On 8 and 9 May 2012 the High Court will hear a judicial review test case brought by family members of the 24 unarmed men brutally massacred by British soldiers in 1948 at the village of Batang Kali, Malaya.

The family members are seeking a public inquiry or other effective, independent investigation into what happened at Batang Kali, its misrepresentation as lawful and justified by British officials, and the active steps taken to suppress the truth. They will ask the High Court to quash decisions of the Secretaries of State for Defence and Foreign and Commonwealth Affairs refusing both that inquiry and investigation.

There will be a press conference at 10.30 AM next Bank Holiday Monday, 7 May 2012, at Bindmans  LLP, 4th Floor, 236 Gray’s Inn Road, London with several of the surviving family members, including two who were present as children when the massacre began, their Malaysian and UK-based lawyers and the authors of Slaughter and Deception and Batang Kali.

The trial itself begins at 9.30 am on 8 May 2012 in the Royal Courts of Justice, The Strand. Given the importance of the case it will be heard by a Divisional Court (comprising a Lord Justice of Appeal and an experienced High Court Judge).

Notes for editors:-

1. The case (R (Chong Nyok Keyu & Others) v Secretaries of State for Foreign and Commonwealth Affairs and Defence - CO/1827/2011) is a judicial review of the refusal to hold an inquiry or properly investigate. The families are not asking the Court to award them compensation.

2. Present at the press conference will be:

• Loh Ah Choi, the second claimant in the judicial review case – his uncle Loh Kit Lin, a student, was shot in the stomach on 11 December 1948 then  ‘finished off’ as he lay wounded on the ground. Loh Ah Choi was being taken away by lorry with other women and children from the village as 23 male villagers were walked from the village huts and executed;

• Chong Koon Ying - also present in the village as a child;

• Lim Ah Yin – a further witness who was age 11 when the killings took place;

• Ian Ward and Norma Miraflor - authors of Slaughter and Deception and Batang Kali , a detailed expose of the killings and their cover up;

• Quek Ngee Meng and Firoz Hussein - Malaysian based lawyers involved in the Action Committee Condemning the Batang Kali Massacre (http://batangkalimassacre.wordpress.com/);

• John Halford of Bindmans LLP, one of the families’ UK-based lawyers.

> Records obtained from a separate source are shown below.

Machine-learning estimates, not calculations

Ruᵢ migration in wurtzite GaN (space group P6₃mc, #186) (triply positive) was studied in ML-r2SCAN, where its migration barrier equals 1.98 eV.

Within ML-predicted HSE06, Ag on Hf's site next to Sr on Zr's site in HfZrO4 (space group Pc) (an ordered alloy) (remark: shallow levels aren't counted) is found to have a (−1/−2) CTL below the CBM of 4.03 eV.

Within ML-HSE06, B on Al's site next to N on O's site in alpha-Al2O3 (space group R-3c) (remark: shallow levels aren't counted) is found to have a (+1/0) CTL above the VBM of 1.97 eV.

Coᵢ migration in monoclinic ZrO₂ (space group P2₁/c, #14) (singly positive) was studied in estimated r2SCAN, where its migration barrier equals 2.84 eV.

Within surrogate HSE06, the V_Hf-Feᵢ associate in monoclinic HfO₂ (space group P2₁/c, #14) is found to have a pairing energy for neutral defects (positive means attraction) of 6.93 eV.

Within surrogate HSE06, the Ti_Si-Zr_Hf associate in hafnon (HfSiO₄) (remark: shallow levels aren't counted) is found to have a (0/−1) CTL above the VBM of 4.66 eV.

The N_Si-Te_C associate in 4H-SiC was studied in surrogate HSE06 (remark: shallow levels aren't counted), where its (+2/+1) CTL above the VBM equals 0.99 eV.

The Bi_Ge-Niᵢ associate in Ge-I was studied in surrogate HSE06, where its pairing energy for E_F at midgap (positive means attraction) equals -0.1 eV.

Within surrogate HSE06, the F_O-Cuᵢ associate in quartz (SiO₂) (space group P3₂21, #154) is found to have a pairing energy for E_F at the CBM (positive means attraction) of 0.07 eV.

The Be_Mo-Na_Mo associate in 2H-MoS₂ (space group P6₃/mmc, #194) was studied in ML-estimated HSE06, where its pairing energy for Be_Mo[0] + Na_Mo[−1] ⇌ (Be_Mo–Na_Mo)[−1] (positive means attraction) equals 1.82 eV.

The V_Te-Feᵢ associate in zinc-blende ZnTe was studied in estimated HSE06, where its pairing energy for E_F at the CBM (positive means attraction) equals 0.66 eV.

The Ge_Mg-I_O associate in MgO (space group Fm3̄m, #225) was studied in surrogate HSE06, where its pairing energy for E_F at the VBM (positive means attraction) equals -1.05 eV.

Within estimated HSE06, the In_Sn-Lu_Sn associate in alpha-SnO (space group P4/nmm, #129) (remark: shallow levels aren't counted) is found to have a (−1/−2) CTL below the CBM of 0.35 eV.

The As_N-Mn_Al associate in wurtzite AlN (space group P6₃mc, #186) was studied in ML-predicted HSE06 (remark: shallow levels aren't counted), where its (+1/0) CTL above the VBM equals 1.65 eV.

Be on La's site next to interstitial Cr in rhombohedral LaAlO3 (space group R-3c) was studied in ML-HSE06, where its pairing energy for neutral defects (positive means attraction) equals 4.99 eV.

The Nᵢ-Nᵢ associate in zircon-type ZrSiO₄ was studied in ML-HSE06, where its pairing energy for Nᵢ[−2] + Nᵢ[−2] ⇌ (Nᵢ–Nᵢ)[−4] (positive means attraction) equals -0.98 eV.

The families will be represented in Court by barristers Michael Fordham QC, Danny Friedman and Professor Zachary Douglas.

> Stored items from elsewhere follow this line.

Estimated by a model fitted to DFT

hexagonal Ti(0001) grown on rhombohedral Ga2O3(0001) | ML-estimated r²SCAN+rVV10 (remark: this method failed a lab check: work of separation) | W_sep: 3.08 J m⁻²
tetragonal PdHg(110) grown on ε-GaSe(0001) | ML-estimated r²SCAN+rVV10 (remark: this method failed a lab check: work of separation) | W_sep: 0.45 J m⁻²
perovskite YCrO3(110) grown on monoclinic InTaO4(010) | ML-estimated r²SCAN+rVV10 | W_sep: 1.74 J m⁻²
trigonal Ta2C(01-11) grown on hexagonal NbSe2(0001) | ML-estimated r²SCAN+rVV10 | W_sep: 1.96 J m⁻²
hexagonal Ti2InN(10-10) grown on hexagonal Mo2GaC(10-12) | ML-estimated r²SCAN+rVV10 | W_sep: 3.3 J m⁻²
cubic GaAs(111)B grown on rhombohedral RbHoS2(0001) | ML-estimated r²SCAN+rVV10 | W_sep: 0.57 J m⁻²
tetragonal Mo5Si3(110) grown on C40 TaGe2(10-10) | ML-estimated r²SCAN+rVV10 | W_sep: 3.53 J m⁻²
tetragonal TaAs(001) grown on tetragonal Mo5Ge3(110) | ML-estimated r²SCAN+rVV10 | W_sep: 4.89 J m⁻²
cubic K2SnCl6(110) grown on orthorhombic BaZnF4(010) | ML-estimated r²SCAN+rVV10 | W_sep: 0.21 J m⁻²
interface between Pd(001) and Co2Si-structured Ni2Si(210) | ML-estimated r²SCAN+rVV10 (remark: this method has passed no lab check, and failed one on pairs that react) | W_sep: 4.15 J m⁻²
cubic TaC(100) grown on rock-salt InTe(111) | ML-estimated r²SCAN+rVV10 | W_sep: 0.97 J m⁻²
monoclinic TiO(001) grown on hexagonal TaSi2(0001) | ML-estimated r²SCAN+rVV10 | W_sep: 2.89 J m⁻²
Pm-3m ScPt3(111) on P63/mmc Ti(10-11) | ML-estimated r²SCAN+rVV10 | W_sep: 4.83 J m⁻²
hexagonal Zr(0001) grown on monoclinic MoO2(10-1) | ML-estimated r²SCAN+rVV10 | W_sep: 3.81 J m⁻²
α-Ti3AlC2(0001) grown on B2 HoMg(100) | ML-estimated r²SCAN+rVV10 | W_sep: 2.79 J m⁻²
orthorhombic AgCuS(100) grown on rhombohedral InSe(0001) | ML-estimated r²SCAN+rVV10 | W_sep: 0.24 J m⁻²
cubic YB12(111) grown on rhombohedral Al2O3(01-12) | ML-estimated r²SCAN+rVV10 (remark: this method failed a lab check: work of separation) | W_sep: 1.51 J m⁻²
rhombohedral NaInSe2(01-12) grown on wurtz-stannite Cu2HgSiS4(010) | ML-estimated r²SCAN+rVV10 | W_sep: 0.27 J m⁻²
body-centered tetragonal In(001) grown on cubic Lu2Ti2O7(100) | ML-estimated r²SCAN+rVV10 (remark: this method failed a lab check: work of separation) | W_sep: 0.72 J m⁻²
D022 NbGa3(112) grown on monoclinic Cu2SiS3(010) | ML-estimated r²SCAN+rVV10 (remark: this method failed a lab check: work of separation) | W_sep: 1.33 J m⁻²
cubic Ba3SnO(100) grown on monoclinic PbTi3O7(001) | ML-estimated r²SCAN+rVV10 (remark: this method failed a lab check: work of separation) | W_sep: 2.08 J m⁻²
I4/mcm CuAl2(101) on P63mc MgTe(10-10) | ML-estimated r²SCAN+rVV10 (remark: this method failed a lab check: work of separation) | W_sep: 0.67 J m⁻²
interface between Pt(111) and orthorhombic perovskite-structured LaGaO3(010) | ML-estimated r²SCAN+rVV10 (remark: this method failed a lab check: a work of adhesion's change between two substrates) | W_sep: 2.03 J m⁻²
orthorhombic BaZnOS(110) grown on trigonal HfSe2(0001) | ML-estimated r²SCAN+rVV10 | W_sep: 0.46 J m⁻²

3. The Batang Kali massacre occurred during what was referred to as the ‘Malayan emergency’, a guerrilla war between colonial forces and the communist Malayan National Liberation Army, who were principally of Chinese ethnic origin. A counter-insurgency operation was launched in the Selangor region, now in peninsular Malaysia, because British forces had received intelligence of ‘bandit’ (insurgent) activity there.  As part of this operation, between 11 and 12 December 1948 soldiers of the 7th Platoon, G Company, 2nd Battalion of the Scots Guards surrounded and took control of the village of Batang Kali, part of a British-owned rubber tapping estate. None of the villagers was wearing a military uniform or emblem. None was armed, and none offered any violence to the patrol. In those circumstances, there was simply no basis or justification for the use of lethal force. However, over the course of two days the patrol shot dead 24 unarmed Chinese rubber tappers – all but two of the adult men of the village. Many of the victims’ bodies were mutilated. The village was burned to the ground, leaving the victims’ dependents destitute.  The bodies were left where they lay, and had begun to decompose by the time the women and children were allowed to return. One was found beheaded.

4. In contrast to similar incidents elsewhere in the world (e.g. the My Lai massacre by US troops during the Vietnam war and the massacre at of villagers at Rawagede, Indonesia) there has been no proper investigation into the Batang Kali incident. The UK authorities have never apologised or accepted anything done was wrong; on the contrary, a demonstrably false ‘official account’ has been disseminated, including in statements to Parliament.